:: WHAT IS REQUIRED ::
The exercise asks you to copy every line below in which "smallest" appears.

───── DATA RECORDS ─────

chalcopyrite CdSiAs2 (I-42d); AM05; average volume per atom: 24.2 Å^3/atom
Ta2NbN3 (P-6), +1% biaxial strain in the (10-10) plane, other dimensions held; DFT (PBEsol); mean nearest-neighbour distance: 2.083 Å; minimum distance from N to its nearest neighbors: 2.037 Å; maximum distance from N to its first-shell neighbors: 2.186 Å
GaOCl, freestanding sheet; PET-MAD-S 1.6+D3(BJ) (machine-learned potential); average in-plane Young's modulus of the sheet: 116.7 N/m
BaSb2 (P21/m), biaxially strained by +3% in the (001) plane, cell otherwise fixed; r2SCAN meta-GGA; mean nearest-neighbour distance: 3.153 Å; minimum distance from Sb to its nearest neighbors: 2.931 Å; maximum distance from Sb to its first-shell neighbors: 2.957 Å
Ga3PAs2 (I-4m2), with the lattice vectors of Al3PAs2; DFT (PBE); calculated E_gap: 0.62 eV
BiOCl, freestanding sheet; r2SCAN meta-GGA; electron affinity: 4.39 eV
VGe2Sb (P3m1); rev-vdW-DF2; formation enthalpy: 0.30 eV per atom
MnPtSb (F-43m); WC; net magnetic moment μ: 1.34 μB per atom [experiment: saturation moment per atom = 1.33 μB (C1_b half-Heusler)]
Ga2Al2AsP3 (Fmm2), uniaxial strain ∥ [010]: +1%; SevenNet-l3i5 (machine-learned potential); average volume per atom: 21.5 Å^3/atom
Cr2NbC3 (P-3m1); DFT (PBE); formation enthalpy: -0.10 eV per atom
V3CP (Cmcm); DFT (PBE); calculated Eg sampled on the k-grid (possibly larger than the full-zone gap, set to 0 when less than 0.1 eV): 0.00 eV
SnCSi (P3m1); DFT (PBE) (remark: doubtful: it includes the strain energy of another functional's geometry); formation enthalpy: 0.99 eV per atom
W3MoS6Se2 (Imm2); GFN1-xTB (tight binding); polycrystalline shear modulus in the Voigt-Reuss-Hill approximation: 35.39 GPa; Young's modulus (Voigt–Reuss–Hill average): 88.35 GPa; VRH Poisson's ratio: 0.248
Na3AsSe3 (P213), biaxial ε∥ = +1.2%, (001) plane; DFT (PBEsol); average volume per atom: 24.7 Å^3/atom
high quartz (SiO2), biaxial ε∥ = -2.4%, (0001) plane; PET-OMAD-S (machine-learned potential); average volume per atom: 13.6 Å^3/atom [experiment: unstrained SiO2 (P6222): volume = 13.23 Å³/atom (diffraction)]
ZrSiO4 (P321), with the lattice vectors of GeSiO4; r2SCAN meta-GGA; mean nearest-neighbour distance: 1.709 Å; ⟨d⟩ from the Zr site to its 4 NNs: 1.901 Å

─────
───── DATA RECORDS ─────

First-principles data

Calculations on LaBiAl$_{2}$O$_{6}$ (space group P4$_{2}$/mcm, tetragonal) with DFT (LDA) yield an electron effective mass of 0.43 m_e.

─────
───── DATA RECORDS ─────

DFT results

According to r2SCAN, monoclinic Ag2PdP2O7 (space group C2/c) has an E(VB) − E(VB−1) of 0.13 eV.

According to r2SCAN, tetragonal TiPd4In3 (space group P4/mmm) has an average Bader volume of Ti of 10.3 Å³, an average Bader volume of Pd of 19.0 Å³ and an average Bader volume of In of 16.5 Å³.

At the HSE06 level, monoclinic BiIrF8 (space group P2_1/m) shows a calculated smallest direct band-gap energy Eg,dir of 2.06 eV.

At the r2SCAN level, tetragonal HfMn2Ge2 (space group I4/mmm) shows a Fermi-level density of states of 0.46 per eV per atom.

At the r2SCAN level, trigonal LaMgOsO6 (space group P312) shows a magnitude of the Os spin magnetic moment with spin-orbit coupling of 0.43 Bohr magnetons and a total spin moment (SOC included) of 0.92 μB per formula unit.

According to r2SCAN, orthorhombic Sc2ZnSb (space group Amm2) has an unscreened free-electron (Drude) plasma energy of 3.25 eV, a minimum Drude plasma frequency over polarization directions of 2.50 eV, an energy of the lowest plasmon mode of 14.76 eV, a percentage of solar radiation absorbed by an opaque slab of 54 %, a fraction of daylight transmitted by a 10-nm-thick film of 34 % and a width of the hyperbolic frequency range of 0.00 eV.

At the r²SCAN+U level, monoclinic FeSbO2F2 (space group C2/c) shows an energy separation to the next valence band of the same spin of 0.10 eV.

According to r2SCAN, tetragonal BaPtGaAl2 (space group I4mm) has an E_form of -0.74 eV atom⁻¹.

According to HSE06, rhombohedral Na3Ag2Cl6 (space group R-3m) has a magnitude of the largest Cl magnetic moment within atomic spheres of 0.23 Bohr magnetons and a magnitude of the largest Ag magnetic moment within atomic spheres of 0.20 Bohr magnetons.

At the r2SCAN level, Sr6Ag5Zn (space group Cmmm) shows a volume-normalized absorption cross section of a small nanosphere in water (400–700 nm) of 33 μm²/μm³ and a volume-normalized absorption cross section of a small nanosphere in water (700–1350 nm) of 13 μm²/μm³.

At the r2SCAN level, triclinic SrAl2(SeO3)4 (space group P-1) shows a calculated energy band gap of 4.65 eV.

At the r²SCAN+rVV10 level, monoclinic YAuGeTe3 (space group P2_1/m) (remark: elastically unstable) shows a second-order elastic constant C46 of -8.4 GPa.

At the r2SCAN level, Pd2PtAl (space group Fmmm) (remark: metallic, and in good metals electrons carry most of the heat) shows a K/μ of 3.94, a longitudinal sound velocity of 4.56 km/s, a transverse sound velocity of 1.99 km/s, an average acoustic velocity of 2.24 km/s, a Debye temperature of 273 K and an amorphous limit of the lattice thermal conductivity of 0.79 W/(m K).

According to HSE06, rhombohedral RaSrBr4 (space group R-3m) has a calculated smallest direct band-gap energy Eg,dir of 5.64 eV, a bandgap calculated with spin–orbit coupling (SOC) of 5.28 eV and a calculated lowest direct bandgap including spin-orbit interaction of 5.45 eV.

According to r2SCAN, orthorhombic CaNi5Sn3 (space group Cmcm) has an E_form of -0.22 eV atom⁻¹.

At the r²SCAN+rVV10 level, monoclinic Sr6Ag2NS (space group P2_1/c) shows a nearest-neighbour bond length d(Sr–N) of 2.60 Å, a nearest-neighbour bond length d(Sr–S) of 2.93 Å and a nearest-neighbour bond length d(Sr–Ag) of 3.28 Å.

─────

:: OUTPUT OF THE TASK ::
At the HSE06 level, monoclinic BiIrF8 (space group P2_1/m) shows a calculated smallest direct band-gap energy Eg,dir of 2.06 eV.
According to HSE06, rhombohedral RaSrBr4 (space group R-3m) has a calculated smallest direct band-gap energy Eg,dir of 5.64 eV, a bandgap calculated with spin–orbit coupling (SOC) of 5.28 eV and a calculated lowest direct bandgap including spin-orbit interaction of 5.45 eV.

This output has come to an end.